## How to complete this task
Using the article on the chain rule behind autoregressive models, decide whether each statement agrees with it. For each one, reply yes or no and quote the deciding words exactly.
(a) Writing the joint distribution with the chain rule is only an approximation.
(b) For text, each variable is typically defined as a token.
(c) In the three-token case, the model has to output the joint probability directly.

## Text section
BEGIN

The chain rule behind autoregressive models

← Back to Blog

You’ve heard “autoregressive models factorize the joint distribution” and want a compact, practical explanation of what that means, why it works, and how it connects to training with cross-entropy.

Autoregressive (AR) models look mysterious until you notice they are built on a single, very old identity: the probability chain rule.

The probability chain rule (the whole trick)

For any sequence of random variables $x_{1:n} = (x_1, x_2, \dots, x_n)$ , the joint distribution can always be written as:

p(x_{1:n}) = \prod_{t=1}^{n} p(x_t \mid x_{1:t-1})

This is not an approximation. It is a re-expression of the joint probability using conditional probabilities.

Two immediate consequences:

If you can model the conditionals $p(x_t \mid x_{<t})$ , you can model the full joint $p(x_{1:n})$ .
You get a natural generative procedure: sample $x_1$ , then sample $x_2$ conditioned on $x_1$ , and so on.

That’s the definition of “autoregressive” in this context: the model predicts the next element conditioned on the previous ones.

Why the factorization matters for language models

For text, we typically define $x_t$ as a token (word piece / subword) and train a model to output:

p_\theta(x_t \mid x_{<t})

A transformer language model is essentially a big conditional probability estimator that maps a prefix to a distribution over the next token.

The chain rule turns “model a complicated joint distribution over strings” into “repeat a simpler prediction task many times.”

A tiny concrete example

Consider a three-token sequence: $(x_1, x_2, x_3)$ . The chain rule gives:

p(x_1, x_2, x_3) = p(x_1)\,p(x_2 \mid x_1)\,p(x_3 \mid x_1, x_2)

A slightly more formal derivation

The chain rule follows by repeatedly applying the definition of conditional probability:

p(a \mid b) = \frac{p(a, b)}{p(b)}\quad\Rightarrow\quad p(a, b) = p(a \mid b)\,p(b)

For three variables:

\begin{aligned} p(x_1, x_2, x_3) &= p(x_3 \mid x_1, x_2)\,p(x_1, x_2) \\ &= p(x_3 \mid x_1, x_2)\,p(x_2 \mid x_1)\,p(x_1) \end{aligned}

Generalizing gives:

p(x_{1:n}) = p(x_1)\,\prod_{t=2}^{n} p(x_t \mid x_{1:t-1})

This is the identity autoregressive models exploit.

The model never has to output $p(x_1, x_2, x_3)$ directly. It only needs to output three smaller distributions.

Training: maximum likelihood becomes “sum of next-token losses”

If the model defines the joint via the chain rule, then the log-likelihood of a sequence decomposes nicely:

\log p_\theta(x_{1:n}) = \sum_{t=1}^{n} \log p_\theta(x_t \mid x_{<t})

END

## Extracted records
BEGIN

Computed values

anti-Th3P4-type La₄Sb₃, neutral vacancy on the antimony sublattice (VSb), 28-atom cell by r2SCAN -> density of electronic states g(E) within roughly 0.4 eV on either side of the Fermi level 0.991 states/eV per atom
RbAu4In6 [P-6m2], neutral Au-on-In antisite (11-fold site), 33-atom cell by optB88-vdW (remark: doubtful) -> density of electronic states g(E) within roughly 0.4 eV on either side of the Fermi level 0.323 states/eV per atom
Ti3Ta3Al2C4 [P3m1], neutral C vacancy (site 2 of 4), 48-atom cell by r2SCAN -> density of electronic states g(E) within roughly 0.4 eV on either side of the Fermi level 0.388 states/eV per atom
Nb₂CS₂, nitrogen substituting for carbon (NC) in a sheet, 25% N by LDA -> density of electronic states g(E) within roughly 0.4 eV on either side of the Fermi level 0.262 states/eV per atom
TaTiN2 [P-6] by PBE -> density of electronic states g(E) within roughly 0.4 eV on either side of the Fermi level 0.354 states/eV per atom
ordered Sn₀.₂₅Si₀.₂₅Ge₀.₅ [P3m1], arsenic substituting for germanium (AsGe) (next to 1 Ge and 3 Sn), under +2% of biaxial strain in the (0001) plane, 5.56% As by LDA -> density of electronic states g(E) within roughly 0.4 eV on either side of the Fermi level 0.152 states/eV per atom
C15 SrPt₂, neutral vacancy on the strontium sublattice (VSr), 24-atom cell by PBE -> density of electronic states g(E) within roughly 0.4 eV on either side of the Fermi level 0.515 states/eV per atom
Ti₃AlC₂ [P6₃/mmc] by r2SCAN+rVV10 -> density of electronic states g(E) within roughly 0.4 eV on either side of the Fermi level 0.295 states/eV per atom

END

## Exercise output
(a) No: "This is not an approximation."
(b) Yes: "For text, we typically define $x_t$ as a token (word piece / subword)"
(c) No: "The model never has to output $p(x_1, x_2, x_3)$ directly."